I recently benchmarked the .NET 4 garbage collector, allocating intensively from several threads. When the allocated values were recorded in an array, I observed no scalability just as I had expected (because the system contends for synchronized access to a shared old generation). However, when the allocated values were immediately discarded, I was horrified to observe no scalability then either!
I had expected the temporary case to scale almost linearly because each thread should simply wipe the nursery gen0 clean and start again without contending for any shared resources (nothing surviving to older generations and no L2 cache misses because gen0 easily fits in L1 cache).
For example, this MSDN article says:
Synchronization-free Allocations On a multiprocessor system, generation 0 of the managed heap is split into multiple memory arenas using one arena per thread. This allows multiple threads to make allocations simultaneously so that exclusive access to the heap is not required.
Can anyone verify my findings and/or explain this discrepancy between my predictions and observations?
Not a complete answer to the question, but just to clear up some misconceptions: the .NET GC is only concurrent in workstation mode. In server mode, it uses stop-the-world parallel GC. More details here. The separate nurseries in .NET are primarily to avoid synchronisation on allocation; they are nevertheless part of the global heap and cannot be collected separately.
Not so sure what this is about and exactly what you saw on your machine. There are however two distinct versions of the CLR on your machine. Mscorwks.dll and mscorsvc.dll. The former is the one you get when you run your program on a work station, the latter on one of the server versions of Windows (like Windows 2003 or 2008).
The work station version is kind to your local PC, it doesn't gobble all machine resources. You can still read your email while a GC is going on. The server version is optimized to scale on server level hardware. Lots of RAM (GC doesn't kick in that quick) and lots of CPU cores (garbage gets collected on more than one core). Your quoted article probably talks about the server version.

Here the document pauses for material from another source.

Relaxed point defects in In3AsSe6 (P-1)

Each is one defect in a periodic cell, named by the atoms that it adds and removes. Nearby atoms may have rearranged, and its site needn't be the most stable one. Unless it was free, the lattice is the bulk crystal's, which may come from another functional.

You can select the server version on your workstation, use the <gcServer>
element in your .config file.
I can hazard a couple of guesses as to what is happening.
(1) If you have a single thread and there is M space free in generation 0, then the GC will only run once M bytes have been allocated.
(2) If you have N threads and the GC divides up generation 0 into N/M space per thread, the GC will end up running every time a thread allocates N/M bytes. The showstopper here is that the GC needs to "stop the world" (i.e., suspend all running threads) in order to mark references from the threads' root sets. This is not cheap. So, not only will the GC run more often, it will be doing more work on each collection.
The other problem, of course, is that multi-threaded applications aren't typically very cache friendly, which can also put a significant dent in your performance.
I don't think this is a .NET GC issue, rather it's an issue with GC in general. A colleague once ran a simple "ping pong" benchmark sending simple integer messages between two threads using SOAP. The benchmark ran twice as fast when the two threads were in separate processes because memory allocation and management was completely decoupled!
Very quick, easy to see (straight at root, assigning nulls) and massive releases can trick GC into being eager and the whole idea of a cache-local heap is a nice dream :-) Even if you had fully separated thread-local heaps (which you don't) the handle-pointer table would still have to be fully volatile just to make is safe for general multi-CPU scenarios. Oh and remember that there are many threads, CPU cache is shared, kernel needs take the precedence so it's not all just for you :-)
Also beware that "heap" with double pointers has 2 parts - block of memory to give and the handle-pointer table (so that blocks can be moved but your code always has one address). Such table is a critical but very lean process-level resource and just about the only way to stress it is to flood it with massive quick releases - so you managed to do it :-))
In general the rule of GC is - leak :-) Not forever of course, but kind of for as long as you can. If you remember how people go around telling "don't force GC collections"? That's the part of the story. Also the "stop the world" collection is actually much more efficient than "concurrent" and used to be known by a nicer name of cycle stealing or sheduler cooperation. Only the mark phase needs to freeze the scheduler and on a server there's a burst of several threads doing it (N cores are idle anyway :-) The only reason for the other one is that it can make real-time operations like playing videos jittery, just as the longer thread quantum does.
So again if you go competing with infrastructure on short and frequent CPU bursts (small alloc, almost no work, quick release) the only thing you'll see/measure will be the GC and JIT noise.
If this was for something real, i.e. not just experimenting, the best you can do is to use big value arrays on stack (structs). They can't be forced onto heap and are as local as a local can get, and not subject to any backdoor moving => cache has to love them :-) That may mean switching to "unsafe" mode, using normal pointers and maybe doing a bit of alloc on your own (if yopu need something simple like lists) but that's a small price to pay for kicking GC out :-) Trying to force data into a cache also depends on keeping your stacks lean otherwise - rememeber that you are not alone. Also giving your threads some work that's worth at least several quantums berween releases may help. Worst case scenario would be if you alloc and release within a signle quantum.
or explain this discrepancy between my predictions and observations?
Benchmarking is hard.
Benchmarking a subsystem that is not under your full control is even harder.